§ **Requirement**
Which of the lines in the data mention the string "Cmmm"? List them all.

[Saved entries]
== == ==
cubic Ti6InBi intermetallic (space group Pm-3), neutral vacant indium site (Va_In), supercell of 32 atoms
functional: PBEsol
average DOS within approximately ±0.4 eV of the Fermi level: 1.552 states/eV per atom

Mo3SnS6Se2 (space group P3m1)
functional: GFN1-xTB (tight binding)
average DOS within approximately ±0.4 eV of the Fermi level: 0.116 states/eV per atom

cubic barium titanium tin oxide (Ba2TiSnO6) (space group Fm-3m)
functional: DD-RSH-CAM
remark: doubtful: the step to a band edge, which was taken from another method's bands, may not hold here
calculated VBM–CBM gap: 6.15 eV

monoclinic palladium niobium sulfide (PdNb2S6) (space group C2/m), neutral vacant sulfur site (Va_S) (site 1 of 3), supercell of 27 atoms
functional: HSE06
average DOS within approximately ±0.4 eV of the Fermi level: 0.232 states/eV per atom

wolframite-type GaNbO4
functional: SevenNet-0 (machine-learned potential)
Hill shear modulus: 63.85 GPa
isotropic Young's modulus in the Voigt–Reuss–Hill (VRH) scheme: 171.0 GPa
maximum zone-centre phonon frequency ω_max of the modelled cell: 764.4 cm⁻¹
polycrystalline Poisson's ratio ν (Hill average): 0.339
polycrystalline P-wave velocity: 6.791 km/s
shear sound speed (polycrystalline): 3.352 km/s

monoclinic Co4PdNi3 intermetallic (space group C2/m), (010) face, film thickness 6.3 Å
functional: r2SCAN
average DOS within approximately ±0.2 eV of the Fermi level: 0.886 states/eV per atom
spin polarisation near the Fermi level: -65.13 %
highest spin moment of any atom: 2.148 Bohr magnetons

tetragonal ScMo2Al4 intermetallic (space group I4/mmm), neutral interstitial carbon atom (C_i), supercell of 28 atoms
functional: vdW-DF3-opt2
average DOS within approximately ±0.4 eV of the Fermi level: 0.462 states/eV per atom

tetragonal yttrium bismuth oxide (Y2BiO2) (space group I4/mmm), bismuth-site germanium (Ge_Bi), 1 out of 5
functional: MACE-MPA-0 (machine-learned potential)
substitution energy E_sub: 0.88 eV

triclinic barium indium nitride (Ba9In4N) (space group P-1), neutral antisite barium on the indium sublattice (Ba_In), 28-atom supercell, referenced to the pure elements
functional: rev-vdW-DF2
remark: doubtful: it includes the strain energy of another functional's geometry
energy of formation: 1.41 eV

NaSbSeS (space group P2/m)
functional: PBEsol
effective mass of electrons: 0.20 m0

tetragonal strontium gold aluminum antimonide (Sr2Au3Al4Sb) (space group P-4m2), gold-site indium (In_Au) (4-fold site), 1 out of 12
functional: LDA
average DOS within approximately ±0.4 eV of the Fermi level: 0.400 states/eV per atom

monoclinic Ca3Cu3Zn8 intermetallic (space group C2/m)
functional: PBEsol
average DOS within approximately ±0.4 eV of the Fermi level: 0.422 states/eV per atom

orthorhombic ScHf3Pt2 intermetallic (space group Pmc21), (110) face, film thickness 7.9 Å
functional: r2SCAN
work function Φ: 3.32 eV

monoclinic indium gallium aluminum antimonide (In3GaAl2Sb6) (space group P2), neutral vacant indium site (Va_In) (site 1 of 2), 24-atom supercell, referenced to the pure elements
functional: r2SCAN+D4
energy of formation: 2.76 eV

tetragonal Hf5Ru4In intermetallic (space group P4/mmm)
functional: PET-OMat-S (machine-learned potential)
Hill shear modulus: 65.10 GPa
isotropic Young's modulus in the Voigt–Reuss–Hill (VRH) scheme: 169.5 GPa
single-crystal elastic constant C11: 302.4 GPa
single-crystal elastic constant C12: 77.97 GPa
single-crystal elastic constant C13: 98.62 GPa
single-crystal elastic constant C33: 168.7 GPa

tetragonal Sc5PtNi4 intermetallic (space group P4/mmm)
functional: MACE-MPA-0 (machine-learned potential)
Hill shear modulus: 44.54 GPa
isotropic Young's modulus in the Voigt–Reuss–Hill (VRH) scheme: 118.1 GPa
single-crystal elastic constant C11: 174.3 GPa
single-crystal elastic constant C12: 78.89 GPa
single-crystal elastic constant C13: 82.21 GPa
single-crystal elastic constant C33: 179.2 GPa

orthorhombic barium lanthanum telluride (BaLa2Te4) (space group Cmcm)
functional: revPBE0
calculated largest spacing between adjacent energy levels near the Fermi level: 2.066 eV
calculated E_gap (HOMO-LUMO): 2.066 eV

HPbSeBr (space group C2/m), Te substituting for Br, 1 in 6
functional: rVV10
substitution energy E_sub: 2.34 eV

PtCu2Al (space group C2/m), (010) surface, 6.9 Å film
functional: HSE06
remark: doubtful: it includes the strain energy of another functional's geometry
surface energy: 1.88 J/m²

Ti2TaNi (space group P4/mmm), (110) surface, 4.2 Å film
functional: r2SCAN
average DOS within approximately ±0.2 eV of the Fermi level: 1.337 states/eV per atom

VCr5 (space group Cmmm)
functional: LDA (VWN)
average DOS within approximately ±0.4 eV of the Fermi level: 0.651 states/eV per atom

Cs2IrCl4Br2 (space group I4/mmm), (100) surface, 3.7 Å film
functional: r2SCAN
magnetic moment per atom: 0.11 μB per atom

orthorhombic Sr2ZnAsSb (space group Cmc21)
functional: PET-OMat-S+D3(BJ) (machine-learned potential)
average volume per atom: 29.1 Å^3/atom

MgCu2SiSe4 (space group Pmn21), Bi substituting for Si, 1 in 4
functional: r2SCAN
total magnetization of the cell: 1 Bohr magnetons
highest spin moment of any atom: 0.112 Bohr magnetons

hexagonal yttrium gold silicide (YAuSi) (space group P-62m), (10-10) face, film thickness 12.0 Å
functional: r2SCAN+rVV10+SOC
calculated VBM–CBM gap: 0.00 eV

yttrium iridium silicide (Y2IrSi2), (100)-oriented slab, about 13 Å thick, orientation given in the ordered crystal's axes, with lanthanum in place of the outermost yttrium
functional: HSE06
calculated VBM–CBM gap: 0.00 eV

cubic Nb2MoCo intermetallic (space group Fm-3m)
functional: HSE06
calculated VBM–CBM gap: 0.00 eV

gillardite (H6Cu3NiO6Cl2), neutral vacant oxygen site (Va_O), supercell of 36 atoms
functional: GW (G₀W₀@r2SCAN)
remark: doubtful
calculated largest spacing between adjacent energy levels near the Fermi level: 1.786 eV
calculated E_gap (HOMO-LUMO): 1.786 eV

cubic PtCu3 intermetallic (space group Pm-3m), platinum-site gold (Au_Pt), 1 out of 8
functional: HSE06
average DOS within approximately ±0.4 eV of the Fermi level: 0.226 states/eV per atom

BaAl2Ga2O7 (space group P63/m)
functional: PBEsol
⟨ε∞⟩: 3.524
directionally averaged long-wavelength refractive index: 1.877
linear birefringence (e-ray index minus o-ray index): 0.011

tetragonal ytterbium nickel phosphide (YbNi4P2) (space group P42/mnm), (001) face, film thickness 5.3 Å
functional: HSE06
work function Φ: 3.93 eV

rhombohedral Zr4Co7Ge3Si3 (space group R3m), neutral antisite silicon on the cobalt sublattice (Si_Co) (6-fold site), 34-atom supercell, referenced to the pure elements
functional: r2SCAN
energy of formation: 2.87 eV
At the r²SCAN+rVV10 level, PtTe$_5$ in Cmmm, No. 65 (under 4.5 GPa pressure) shows a maximum first-shell bond length around tellurium of 3.195 angstrom and a volumetric change of -9.007 %.
According to LDA, Zn$_5$BeSe$_6$ in P3m1, No. 156 has an orientationally averaged effective hole mass (harmonic average) of 0.281 m0.
According to HSEsol, ScNbO4 in Cmc21 (+2.4% biaxial strain in the (001) plane) has a minimum optical phonon frequency ω$_{min}$ at the Γ point (imaginary modes negative) of -53.76 cm⁻¹.
According to rVV10, TiMo2Se6 in P3m1 (-1.5% biaxial strain in the (0001) plane) (remark: without LO-TO splitting) has a top zone-centre optical mode of 326 cm⁻¹.
At the r2SCAN level, ScAsS$_2$ in C2/c, No. 15 shows an electronic DOS in a window of about ±0.2 eV centered on the Fermi energy of 0.201 states/eV per atom.
According to HSE06, antiperovskite Ba3SnO in Pm-3m has a volume per atom of 32.6 Å^3/atom. Experiment gives it a volume of 32.34 Å³/atom (diffraction).
According to SevenNet-0 (machine-learned potential), ditungsten nitride in P6$_3$/mmc, No. 194 has a formation energy per atom of -0.14 eV/atom. When W2N (face-centred cubic, Fm-3m) is measured, the formation enthalpy is -17.2 kcal/mol.
According to SevenNet-0 (machine-learned potential), Ag$_4$PdPt in Pmmm, No. 47 has a G$_{VRH}$ of 23.42 GPa, a Young's modulus (Voigt–Reuss–Hill average) of 65.76 GPa, a ν$_H$ of 0.404, a polycrystalline longitudinal sound velocity of 3.497 km s⁻¹, a v$_t$ (polycrystal) of 1.403 km s⁻¹ and an elastic Debye temperature θ$_D$ of 183.8 K.
According to rev-vdW-DF2, AuCs$_3$Br$_2$ in I4/mmm, No. 139 has a volume per atom of 48.7 Å^3/atom.
At the B3PW91 level, CsNa$_4$I$_5$ in Immm, No. 71 shows a calculated band gap of 4.77 eV.
At the r2SCAN level, Zr4SnGe in Imma shows a minimum optical phonon frequency ω$_{min}$ at the Γ point (imaginary modes negative) of 74.31 cm⁻¹.
At the HSE06 level, Hf2VS3Se3 in R3 shows an electronic DOS in a window of about ±0.2 eV centered on the Fermi energy of 0.262 states/eV per atom, an electron spin polarization in an energy window around E$_F$ of 56.42 % and a max. atomic spin moment m$_s$ of 1.597 μB.
At the PET-OMat-S+D3(BJ) (machine-learned potential) level, CdAg$_2$GeS$_3$Se in Cm, No. 8 shows a G$_{VRH}$ of 14.54 GPa, a Young's modulus (Voigt–Reuss–Hill average) of 40.09 GPa, a ν$_H$ of 0.378, a polycrystalline longitudinal sound velocity of 3.812 km s⁻¹, a v$_t$ (polycrystal) of 1.687 km s⁻¹ and an elastic Debye temperature θ$_D$ of 198.2 K.
According to HISS, face-centered cubic gold (uniaxial [001] strain of -1.5%) has a volume per atom of 17.5 Å^3/atom. Measurements on unstrained Au (Fm-3m) find a volume of 16.88 Å³/atom (293 K, diffraction).
According to HSE06@PBE, Mg$_2$CaSb$_2$ in P$\bar{3}$m1, No. 164 (under 8 GPa pressure) has a calculated direct gap E$_g$,dir of 2.052 eV.
At the r2SCAN level, PdTiZr in P4/nmm, No. 129 shows an electronic DOS in a window of about ±0.2 eV centered on the Fermi energy of 0.796 states/eV per atom, a Drude plasma energy ħω_p averaged over directions of 4.052 eV, a ħω_p,ab of 4.338 eV, an unscreened plasma frequency along c of 3.408 eV, a ρ$_{0λ}$ averaged over transport directions of 12.77 10⁻¹⁶ Ω m² and a ρλ perpendicular to the c-axis of 11.71 10⁻¹⁶ Ω m².
At the r2SCAN level, Mg2CdS3 in Cc shows a maximum phonon frequency at Γ (simulation cell) of 348.8 cm⁻¹ and a mixing energy relative to CdS and MgS in the F$\bar{4}$3m structure of -0.966 meV per atom.
According to r2SCAN, AuScTe$_2$ in R3m, No. 160 has a volume per atom of 29.0 Å^3/atom.
According to B3LYP, MgAgCsTe$_2$ in I$\bar{4}$m2, No. 119 (uniaxial [100] strain of +1.5%) has a calculated direct gap E$_g$,dir of 2.870 eV.
According to r2SCAN, InZn2 in R-3m has a formation energy per atom of 0.17 eV/atom.
According to TM, LaMn2Si2 in I4/mmm has an electronic DOS in a window of about ±0.2 eV centered on the Fermi energy of 0.623 states/eV per atom, an electron spin polarization in an energy window around E$_F$ of -23.59 % and a max. atomic spin moment m$_s$ of 2.024 μB. Experimentally, it has an ordered moment of 2.74 μB (for Mn, 4.2 K, neutron powder diffraction).
According to SOGGA, cubic perovskite SrFeO3 in Pm-3m (+3% biaxial strain in the (110) plane) has a minimum optical phonon frequency ω$_{min}$ at the Γ point (imaginary modes negative) of 128.3 cm⁻¹.
At the PET-OMat-S (machine-learned potential) level, Al2B in P-3m1 (remark: without LO-TO splitting) shows a top zone-centre optical mode of 975 cm⁻¹.
According to r2SCAN, cubic perovskite caesium magnesium chloride in Pm$\bar{3}$m, No. 221 has a volume per atom of 26.2 Å^3/atom.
== == ==
§ **Task output**
VCr5 (space group Cmmm)
At the r²SCAN+rVV10 level, PtTe$_5$ in Cmmm, No. 65 (under 4.5 GPa pressure) shows a maximum first-shell bond length around tellurium of 3.195 angstrom and a volumetric change of -9.007 %.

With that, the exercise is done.